## WHAT TO WORK ON
Locate the word "hyperfine" in the entries below, then gather every line that holds it.

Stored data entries
○ ○ ○
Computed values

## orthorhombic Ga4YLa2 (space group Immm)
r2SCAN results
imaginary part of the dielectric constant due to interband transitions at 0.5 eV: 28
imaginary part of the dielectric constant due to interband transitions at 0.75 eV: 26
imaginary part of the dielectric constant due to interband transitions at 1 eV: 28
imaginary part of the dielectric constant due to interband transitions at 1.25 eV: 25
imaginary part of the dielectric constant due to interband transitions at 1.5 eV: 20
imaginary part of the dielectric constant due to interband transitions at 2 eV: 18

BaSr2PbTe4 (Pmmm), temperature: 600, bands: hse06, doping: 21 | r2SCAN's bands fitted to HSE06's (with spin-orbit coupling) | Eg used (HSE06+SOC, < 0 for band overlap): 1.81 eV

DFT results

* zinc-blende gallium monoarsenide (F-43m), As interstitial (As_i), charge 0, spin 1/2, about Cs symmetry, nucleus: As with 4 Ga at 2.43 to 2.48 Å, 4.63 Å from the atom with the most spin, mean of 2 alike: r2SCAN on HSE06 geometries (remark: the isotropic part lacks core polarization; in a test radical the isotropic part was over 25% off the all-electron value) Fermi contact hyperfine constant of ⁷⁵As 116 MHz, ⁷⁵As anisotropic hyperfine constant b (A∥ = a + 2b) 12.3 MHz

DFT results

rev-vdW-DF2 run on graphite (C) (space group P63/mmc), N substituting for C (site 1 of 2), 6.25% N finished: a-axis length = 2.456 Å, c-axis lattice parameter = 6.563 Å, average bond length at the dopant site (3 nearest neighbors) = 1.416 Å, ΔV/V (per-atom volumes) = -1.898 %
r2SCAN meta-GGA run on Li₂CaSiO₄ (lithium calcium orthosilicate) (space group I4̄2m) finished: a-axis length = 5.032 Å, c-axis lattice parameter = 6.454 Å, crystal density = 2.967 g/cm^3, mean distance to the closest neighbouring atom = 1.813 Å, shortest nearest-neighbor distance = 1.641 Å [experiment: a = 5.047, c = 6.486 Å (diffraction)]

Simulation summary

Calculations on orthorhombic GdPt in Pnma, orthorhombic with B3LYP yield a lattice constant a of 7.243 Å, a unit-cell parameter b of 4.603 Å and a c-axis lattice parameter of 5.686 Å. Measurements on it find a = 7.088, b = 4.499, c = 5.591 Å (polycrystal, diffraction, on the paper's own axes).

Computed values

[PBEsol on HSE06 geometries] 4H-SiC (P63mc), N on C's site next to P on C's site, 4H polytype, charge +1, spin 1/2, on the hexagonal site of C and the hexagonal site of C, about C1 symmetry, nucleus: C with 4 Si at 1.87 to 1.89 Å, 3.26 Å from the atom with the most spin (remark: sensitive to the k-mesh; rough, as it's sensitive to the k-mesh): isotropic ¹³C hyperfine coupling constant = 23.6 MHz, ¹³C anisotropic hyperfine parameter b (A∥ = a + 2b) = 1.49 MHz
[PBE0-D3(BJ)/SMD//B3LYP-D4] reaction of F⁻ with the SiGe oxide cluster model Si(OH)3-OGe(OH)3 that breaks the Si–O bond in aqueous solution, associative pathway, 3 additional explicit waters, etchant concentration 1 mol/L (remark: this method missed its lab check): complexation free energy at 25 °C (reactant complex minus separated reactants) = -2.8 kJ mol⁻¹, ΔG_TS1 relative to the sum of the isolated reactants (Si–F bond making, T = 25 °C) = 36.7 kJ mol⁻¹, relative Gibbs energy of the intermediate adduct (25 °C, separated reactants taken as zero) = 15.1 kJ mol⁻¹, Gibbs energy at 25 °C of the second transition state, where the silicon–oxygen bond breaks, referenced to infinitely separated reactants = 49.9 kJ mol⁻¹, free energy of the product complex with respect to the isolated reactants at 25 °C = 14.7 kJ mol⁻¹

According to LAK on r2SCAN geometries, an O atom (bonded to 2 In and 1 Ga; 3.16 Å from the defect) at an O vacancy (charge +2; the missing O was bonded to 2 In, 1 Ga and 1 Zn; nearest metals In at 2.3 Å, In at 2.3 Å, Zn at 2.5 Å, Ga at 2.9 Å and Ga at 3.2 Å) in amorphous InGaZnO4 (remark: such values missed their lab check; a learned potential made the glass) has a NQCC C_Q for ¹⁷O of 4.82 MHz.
○ ○ ○
## REPLY TO THE TASK
* zinc-blende gallium monoarsenide (F-43m), As interstitial (As_i), charge 0, spin 1/2, about Cs symmetry, nucleus: As with 4 Ga at 2.43 to 2.48 Å, 4.63 Å from the atom with the most spin, mean of 2 alike: r2SCAN on HSE06 geometries (remark: the isotropic part lacks core polarization; in a test radical the isotropic part was over 25% off the all-electron value) Fermi contact hyperfine constant of ⁷⁵As 116 MHz, ⁷⁵As anisotropic hyperfine constant b (A∥ = a + 2b) 12.3 MHz
[PBEsol on HSE06 geometries] 4H-SiC (P63mc), N on C's site next to P on C's site, 4H polytype, charge +1, spin 1/2, on the hexagonal site of C and the hexagonal site of C, about C1 symmetry, nucleus: C with 4 Si at 1.87 to 1.89 Å, 3.26 Å from the atom with the most spin (remark: sensitive to the k-mesh; rough, as it's sensitive to the k-mesh): isotropic ¹³C hyperfine coupling constant = 23.6 MHz, ¹³C anisotropic hyperfine parameter b (A∥ = a + 2b) = 1.49 MHz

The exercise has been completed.